September 23, 2011 • Local News

Roswell’s Police Chief Alfonso Solis gave his impressions of his first two weeks at his interim position as New Mexico Cabinet Secretary for the Department of Corrections.

He said, “It’s a process.” Solis referred to the job as both interesting and challenging.

“I went to the first Cabinet meeting this Monday. I was impressed [auth] with the governor and her Chief of Staff Keith Gardner. She is very much in charge,” Solis said.

One of his primary duties in Santa Fe is helping to find his replacement, the next Cabinet Secretary for Corrections.

“We’ve been soliciting and looking for qualified people. We have advertised nationwide.”

Daily, Solis participates in a video conference with all the wardens from the various correctional facilities across the state.

Solis said a number of them have acting wardens, and the department is actively looking for new personnel to fill this gap. “We are screening them and interviewing candidates now.”

Manpower is a priority. “There’s been a hiring freeze, but the governor has given us the go ahead to start hiring….

Outside of management, we have approximately 150 positions to fill,” said Solis.

However, he added, “Let me reassure the public. People don’t need to worry. You have good people up there. The security of the facility and the safety of the public is paramount.”

The interim secretary acknowledged that the department is working on budget projections which will be submitted in the form of a supplemental request to the Legislature to make up for any budgetary shortfalls.
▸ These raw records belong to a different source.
When the gas-phase reaction Ca(EtCp)2 → Ca(EtCp) + EtCp is calculated with a collision-limit estimate on ωB97M(2)//PBE0-D3(BJ) (remark: not checked against measurements), the log10 of the upper limit to the high-pressure-limit rate constant (s⁻¹) at 200 °C is -21.9, the log10 of the upper limit to the high-pressure-limit rate constant (s⁻¹) at 300 °C is -14.5 and the log10 of the upper limit to the high-pressure-limit rate constant (s⁻¹) at 400 °C is -9.3.
When the gas-phase reaction ZrHCl3 → ZrCl3 + H is calculated with a collision-limit estimate on r²SCAN-D4//PBE0-D3(BJ) (remark: not checked against measurements), the log10 of the upper limit to the high-pressure-limit rate constant (s⁻¹) at 200 °C is -14.8, the log10 of the upper limit to the high-pressure-limit rate constant (s⁻¹) at 300 °C is -9.4 and the log10 of the upper limit to the high-pressure-limit rate constant (s⁻¹) at 400 °C is -5.6.
We ran a collision-limit estimate on CCSD(T)//PBE0-D3(BJ) on the gas-phase reaction CuCl(NCMe) → CuCl + MeCN (NCMe: acetonitrile) (remark: not checked against measurements) and found that its log10 of the upper limit to the high-pressure-limit rate constant (s⁻¹) at 200 °C is -3.0, its log10 of the upper limit to the high-pressure-limit rate constant (s⁻¹) at 300 °C is 0.6 and its log10 of the upper limit to the high-pressure-limit rate constant (s⁻¹) at 400 °C is 3.1.
We ran a collision-limit estimate on ωB97M-V//PBE0-D3(BJ) on the gas-phase reaction SiCl(OMe)3 → SiCl(OMe)2 + OMe (remark: not checked against measurements) and found that its log10 of the upper limit to the high-pressure-limit rate constant (s⁻¹) at 200 °C is -36.8, its log10 of the upper limit to the high-pressure-limit rate constant (s⁻¹) at 300 °C is -26.9 and its log10 of the upper limit to the high-pressure-limit rate constant (s⁻¹) at 400 °C is -20.0.
When the gas-phase reaction Hf(NHtBu)(NMe2)3 → Hf(NMe2)3 + NHtBu is calculated with a collision-limit estimate on ωB97M-V//PBE0-D3(BJ) (remark: not checked against measurements), the log10 of the upper limit to the high-pressure-limit rate constant (s⁻¹) at 200 °C is -27.4, the log10 of the upper limit to the high-pressure-limit rate constant (s⁻¹) at 300 °C is -19.1 and the log10 of the upper limit to the high-pressure-limit rate constant (s⁻¹) at 400 °C is -13.3.
When the gas-phase reaction GaMe2(SH) → GaMe2 + SH is calculated with a collision-limit estimate on ωB97M-V//PBE0-D3(BJ) (remark: not checked against measurements), the log10 of the upper limit to the high-pressure-limit rate constant (s⁻¹) at 200 °C is -23.7, the log10 of the upper limit to the high-pressure-limit rate constant (s⁻¹) at 300 °C is -16.5 and the log10 of the upper limit to the high-pressure-limit rate constant (s⁻¹) at 400 °C is -11.5.
When the gas-phase reaction P(OH) → P + OH is calculated with a collision-limit estimate on PBE0-D3(BJ) (remark: not checked against measurements), the log10 of the upper limit to the high-pressure-limit rate constant (s⁻¹) at 200 °C is -25.1, the log10 of the upper limit to the high-pressure-limit rate constant (s⁻¹) at 300 °C is -18.0 and the log10 of the upper limit to the high-pressure-limit rate constant (s⁻¹) at 400 °C is -13.1.
When the gas-phase reaction Ru(CO)4(PF3) → Ru(CO)3(PF3) + CO is calculated with a collision-limit estimate on ωB97M-V//PBE0-D3(BJ) (remark: not checked against measurements), the log10 of the upper limit to the high-pressure-limit rate constant (s⁻¹) at 200 °C is 2.7, the log10 of the upper limit to the high-pressure-limit rate constant (s⁻¹) at 300 °C is 5.3 and the log10 of the upper limit to the high-pressure-limit rate constant (s⁻¹) at 400 °C is 7.2.
We ran a collision-limit estimate on ωB97M-V//PBE0-D3(BJ) on the gas-phase reaction [Bi(OSiMe3)3]2 → 2 Bi(OSiMe3)3 (remark: not checked against measurements) and found that its log10 of the upper limit to the high-pressure-limit rate constant (s⁻¹) at 200 °C is 10.5 and its log10 of the upper limit to the high-pressure-limit rate constant (s⁻¹) at 300 °C is 12.5.
When the gas-phase reaction SnCl3 → SnCl2 + Cl is calculated with a collision-limit estimate on CCSD(T)//PBE0-D3(BJ) (remark: not checked against measurements), the log10 of the upper limit to the high-pressure-limit rate constant (s⁻¹) at 200 °C is -1.9, the log10 of the upper limit to the high-pressure-limit rate constant (s⁻¹) at 300 °C is 1.3 and the log10 of the upper limit to the high-pressure-limit rate constant (s⁻¹) at 400 °C is 3.5.
We ran a collision-limit estimate on r²SCAN-D4//PBE0-D3(BJ) on the gas-phase reaction Mo(NEtMe)4 → Mo(NEtMe)3 + NEtMe (remark: not checked against measurements) and found that its log10 of the upper limit to the high-pressure-limit rate constant (s⁻¹) at 200 °C is -6.0, its log10 of the upper limit to the high-pressure-limit rate constant (s⁻¹) at 300 °C is -1.1 and its log10 of the upper limit to the high-pressure-limit rate constant (s⁻¹) at 400 °C is 2.3.
We ran a collision-limit estimate on r²SCAN-D4//PBE0-D3(BJ) on the gas-phase reaction W(nPr)Cl5 → WCl5 + nPr (remark: not checked against measurements; spin-orbit coupling is treated only roughly) and found that its log10 of the upper limit to the high-pressure-limit rate constant (s⁻¹) at 200 °C is 10.5 and its log10 of the upper limit to the high-pressure-limit rate constant (s⁻¹) at 300 °C is 12.1.
We ran a collision-limit estimate on ωB97M(2)//PBE0-D3(BJ) on the gas-phase reaction BF2Cl → BF2 + Cl (remark: not checked against measurements) and found that its log10 of the upper limit to the high-pressure-limit rate constant (s⁻¹) at 200 °C is -39.3, its log10 of the upper limit to the high-pressure-limit rate constant (s⁻¹) at 300 °C is -29.5 and its log10 of the upper limit to the high-pressure-limit rate constant (s⁻¹) at 400 °C is -22.6.
We ran a collision-limit estimate on r²SCAN-D4//PBE0-D3(BJ) on the gas-phase reaction [InH2(NH2)]2 → 2 InH2(NH2) (remark: not checked against measurements) and found that its log10 of the upper limit to the high-pressure-limit rate constant (s⁻¹) at 200 °C is -3.4, its log10 of the upper limit to the high-pressure-limit rate constant (s⁻¹) at 300 °C is 0.6 and its log10 of the upper limit to the high-pressure-limit rate constant (s⁻¹) at 400 °C is 3.4.
We ran a collision-limit estimate on r²SCAN-D4//PBE0-D3(BJ) on the gas-phase reaction Ru(OAc)3 → Ru(OAc)2 + OAc (remark: not checked against measurements) and found that its log10 of the upper limit to the high-pressure-limit rate constant (s⁻¹) at 200 °C is -15.2, its log10 of the upper limit to the high-pressure-limit rate constant (s⁻¹) at 300 °C is -9.1 and its log10 of the upper limit to the high-pressure-limit rate constant (s⁻¹) at 400 °C is -4.8.
We ran a collision-limit estimate on CCSD(T)//PBE0-D3(BJ) on the gas-phase reaction PH2Br → PH2 + Br (remark: not checked against measurements) and found that its log10 of the upper limit to the high-pressure-limit rate constant (s⁻¹) at 200 °C is -12.7, its log10 of the upper limit to the high-pressure-limit rate constant (s⁻¹) at 300 °C is -7.7 and its log10 of the upper limit to the high-pressure-limit rate constant (s⁻¹) at 400 °C is -4.2.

Another challenge for the department is repair and facility upgrades. “We have capital outlay issues, usually of the maintenance type. Much as we had here when I was working at the detention center,” Solis said.

He emphasized that there were a lot of positive things going on in the correctional facilities that people often do not hear about. “We have a dog program at Grants Women’s Correctional Facility where the prisoners adopt a dog and train them — teach the basics. This makes the dogs more acceptable and ready for adoption by the public.“ It is “good for the women and the humane thing to do for the dogs.” he said.

Joyce Oswald, public information officer at Grants said, “It is called the Heeling Hearts program and it has met with good response from both prisoners and the public.”

Overall, Solis said, “I am proud of the men and women of the Department of Corrections. I’m proud of the governor. It’s an honor to be asked to serve with her….”

Still, he concluded, “I’m anxious to return. I miss Roswell and I want to come home.”